Glacier is the southern most part of the Northern Hawk Owl's range, Gniadek said Monday. The owl's main range is primarily northern Canada and Alaska, sweeping across the north half of the continent, according to the Sibley Guide to Birds.

But Gniadek has two theories as to why the birds have arrived in Glacier. One is there might be a habitat or prey problem in Canada, which would cause some birds to migrate south.

But the more plausible explanation is fire. Fires scorched much of the North Fork in 2001 and again in 2003. Now those areas have seen significant regeneration of young trees, forbs, shrubs and grasses as the forest canopy has opened up.
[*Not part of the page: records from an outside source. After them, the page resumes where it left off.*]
[DFT-r2SCAN] monoclinic Ca₂PPd₂Pt₆ (Cm, #8), Au-on-Pt substitution (8-fold site), substituted fraction x = 1/18: a = 5.365 Å, cell parameter along the b axis = 17.40 Å, unit-cell parameter c = 4.258 Å, ⟨d⟩ from the doped site to its 8 NNs = 2.729 Å, lattice volume change on a per-atom basis = 0.449 %
[DFT-r2SCAN] orthorhombic Cu₉NiPt₂ (Cmmm, #65): a = 5.156 Å, cell parameter along the b axis = 15.47 Å, unit-cell parameter c = 3.633 Å
[DFT-r2SCAN] triclinic N₄TiZr₃ (P1̄, #2): a = 3.191 Å, cell parameter along the b axis = 5.516 Å, unit-cell parameter c = 5.528 Å
[DFT-PBEsol] orthorhombic AgN₂NaO₄ (Fdd2, #43): a = 7.693 Å, cell parameter along the b axis = 11.08 Å, unit-cell parameter c = 10.49 Å, mass per unit volume = 3.312 g/cc, mean nearest-neighbor separation = 1.516 Å, shortest interatomic distance = 1.261 Å; vs observed: a = 7.913, b = 10.857, c = 10.721 Å (diffraction, on the paper's own axes), density = 3.26 g/cm³ (II, 298 K)
[DFT-PBEsol] tetragonal AgPd₂Sn (P4/mmm, #123): a = 4.165 Å, unit-cell parameter c = 3.771 Å
[DFT-r2SCAN] Ba3Sc2ZrO9 (P-3m1), Ti substituting for Sc, 1 in 4: a = 5.874 Å, unit-cell parameter c = 7.223 Å, ⟨d⟩ from the doped site to its 6 NNs = 1.984 Å, lattice volume change on a per-atom basis = -2.150 %
[DFT-r2SCAN] tetragonal AsIn₇Sb₆ (I4̄m2, #119): a = 4.594 Å, unit-cell parameter c = 45.40 Å
[DFT-r2SCAN] orthorhombic Au₃Cu₄ (Fmmm, #69): a = 4.299 Å, cell parameter along the b axis = 4.301 Å, unit-cell parameter c = 21.41 Å, mass per unit volume = 14.18 g/cc, mean nearest-neighbor separation = 2.559 Å, average bond length from Au to its 13 closest atoms = 2.833 Å
[DFT-r2SCAN] Heusler Cu₂GaSc (Fm3̄m, #225), Hf-on-Sc substitution, substituted fraction x = 1/8: a = 6.132 Å, ⟨d⟩ from the doped site to its 8 NNs = 2.658 Å, lattice volume change on a per-atom basis = 0.034 %
[DFT-r2SCAN] monoclinic HgMgTe₂ (C2/c, #15), Al-on-Mg substitution, with 25% aluminum: a = 7.398 Å, cell parameter along the b axis = 4.613 Å, unit-cell parameter c = 14.38 Å, ⟨d⟩ from the doped site to its 4 NNs = 2.714 Å, lattice volume change on a per-atom basis = -8.125 %
[DFT-r2SCAN] Ti5CN4 (I4/mmm): a = 3.004 Å, unit-cell parameter c = 21.27 Å
[DFT-HSE06] powellite (CaMoO₄), Al-on-Mo substitution, with 12.5% aluminum: a = 5.233 Å, unit-cell parameter c = 11.49 Å, ⟨d⟩ from the doped site to its 4 NNs = 1.769 Å, lattice volume change on a per-atom basis = -0.008 %
[DFT-r2SCAN] cubic O₆RuSr₂Ti (Fm3̄m, #225), Ba-on-Sr substitution, substituted fraction x = 1/8: a = 7.852 Å, ⟨d⟩ from the doped site to its 12 NNs = 2.814 Å, lattice volume change on a per-atom basis = 0.791 %
[DFT-r2SCAN] rhombohedral Fe₈Nb₃Ta (R3m, #160), Al-on-Fe substitution (site 2 of 4), substituted fraction x = 1/32: a = 4.868 Å, unit-cell parameter c = 23.91 Å, ⟨d⟩ from the doped site to its 6 NNs = 2.474 Å, lattice volume change on a per-atom basis = 0.241 %
[DFT-r2SCAN] hexagonal PdPtSn (P6̄2m, #189), Ag-on-Pt substitution, substituted fraction x = 1/9: a = 7.377 Å, unit-cell parameter c = 3.325 Å, ⟨d⟩ from the doped site to its 12 NNs = 2.948 Å, lattice volume change on a per-atom basis = 0.155 %
[DFT-r2SCAN] Mg2AgInSe4 (I-42m), Au substituting for Mg, 6.25% Au: a = 6.093 Å, unit-cell parameter c = 11.69 Å, ⟨d⟩ from the doped site to its 4 NNs = 2.593 Å, lattice volume change on a per-atom basis = -0.094 %
[DFT-r2SCAN] tetragonal O₄VW (I4₁md, #109): a = 6.675 Å, unit-cell parameter c = 5.598 Å, mass per unit volume = 7.955 g/cc, mean nearest-neighbor separation = 1.925 Å, shortest interatomic distance = 1.880 Å
[DFT-r2SCAN] hexagonal BaPbZn (P6₃/mmc, #194), Mg-on-Zn substitution, substituted fraction x = 1/8: a = 4.831 Å, unit-cell parameter c = 9.917 Å, ⟨d⟩ from the doped site to its 3 NNs = 2.836 Å, lattice volume change on a per-atom basis = 0.951 %
[DFT-r2SCAN] tetragonal Ga₉Mg₂Zn (P4/mmm, #123), Cd-on-Ga substitution (site 3 of 4), substituted fraction x = 1/18: a = 4.160 Å, unit-cell parameter c = 12.29 Å, ⟨d⟩ from the doped site to its 12 NNs = 2.978 Å, lattice volume change on a per-atom basis = 1.282 %
[DFT-r2SCAN] tetragonal AuZr (P4/mmm, #123): a = 3.121 Å, unit-cell parameter c = 4.015 Å, mass per unit volume = 12.24 g/cc, mean nearest-neighbor separation = 2.983 Å, shortest interatomic distance = 2.983 Å
[DFT-r2SCAN] tetragonal CuO (P4₂/mmc, #131), Pd-on-Cu substitution, substituted fraction x = 1/16: a = 2.906 Å, unit-cell parameter c = 5.135 Å, ⟨d⟩ from the doped site to its 4 NNs = 2.028 Å, lattice volume change on a per-atom basis = 1.005 %
[DFT-r2SCAN] triclinic Hf₂Sc₈Zr (P1̄, #2): a = 4.563 Å, cell parameter along the b axis = 7.228 Å, unit-cell parameter c = 8.633 Å
[DFT-r2SCAN] rhombohedral BiCsNaTl (R3m, #160), Sn-on-Bi substitution, substituted fraction x = 1/8: a = 5.307 Å, unit-cell parameter c = 20.73 Å, ⟨d⟩ from the doped site to its 6 NNs = 3.182 Å, lattice volume change on a per-atom basis = -0.045 %
[DFT-r2SCAN] ScHf2Zn9 (C2/m): a = 8.968 Å, cell parameter along the b axis = 5.175 Å, unit-cell parameter c = 8.712 Å
[DFT-r2SCAN] tetragonal AlZn (P4/mmm, #123), Mg-on-Zn substitution, substituted fraction x = 1/16: a = 2.811 Å, unit-cell parameter c = 3.929 Å, ⟨d⟩ from the doped site to its 12 NNs = 2.837 Å, lattice volume change on a per-atom basis = 1.304 %
[DFT-r2SCAN] c-S₂Ti, Ge-on-Ti substitution, substituted fraction x = 1/16: a = 9.816 Å, ⟨d⟩ from the doped site to its 6 NNs = 2.406 Å, lattice volume change on a per-atom basis = 0.192 %
[DFT-r2SCAN] LaPO4 (P6222), Si substituting for P, 1 in 6: a = 7.250 Å, unit-cell parameter c = 6.493 Å, ⟨d⟩ from the doped site to its 4 NNs = 1.619 Å, lattice volume change on a per-atom basis = 0.774 %
[DFT-r2SCAN] trigonal AlGe₂InSr (P3m1, #156), Ga-on-Al substitution, substituted fraction x = 1/9: a = 4.372 Å, unit-cell parameter c = 7.558 Å, ⟨d⟩ from the doped site to its 4 NNs = 2.712 Å, lattice volume change on a per-atom basis = -0.008 %
[DFT-r2SCAN] Hg2Zn4S5Se (P3m1), In substituting for Hg (site 1 of 2), 1 in 6: a = 3.947 Å, unit-cell parameter c = 19.83 Å, ⟨d⟩ from the doped site to its 4 NNs = 2.504 Å, lattice volume change on a per-atom basis = 0.889 %
[r2SCAN+rVV10] tetragonal OSn, Pt-on-Sn substitution, substituted fraction x = 1/16: a = 3.807 Å, unit-cell parameter c = 4.783 Å, ⟨d⟩ from the doped site to its 4 NNs = 2.010 Å, lattice volume change on a per-atom basis = 1.192 %
[DFT-r2SCAN] rhombohedral F₆InNi (R3̄, #148): a = 5.076 Å, unit-cell parameter c = 13.74 Å, mass per unit volume = 4.673 g/cc, mean nearest-neighbor separation = 1.919 Å, shortest interatomic distance = 1.896 Å
[DFT-PBEsol] Ta3NiS6 (P6322), Sn substituting for Ni, 1 in 4: a = 5.712 Å, unit-cell parameter c = 12.38 Å, ⟨d⟩ from the doped site to its 6 NNs = 2.822 Å, lattice volume change on a per-atom basis = 6.265 %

The surge in new plant life, in turn, boosts vole populations, and voles are what Northern Hawk Owls eat.

Fire also kills trees, leaving many standing, but hollow, either from the fire, or from woodpeckers. Northern Hawk Owls are cavity nesters, so they also now have homes in Glacier.

The owls are being spotted now, in part, because their young, called fledglings, are leaving the nest in a phenomenon known as branching.

The young hop out on a branch or log and stretch their wings, taking hops and jumps and first short flights while the parents keep watch and feed them. It's the call of the fledglings which makes them easier to locate.

The photos in this spread are of fledglings. The adults were watching from high above. They may actually be a fourth group, the Park has to investigate the sighting further.

Hawk owl sightings were extremely rare in Glacier prior to 1990, Gniadek said. By 1990, they were found in the Red Bench fire burn, which torched a large swath of the North Fork near Polebridge. But even then, they weren't common.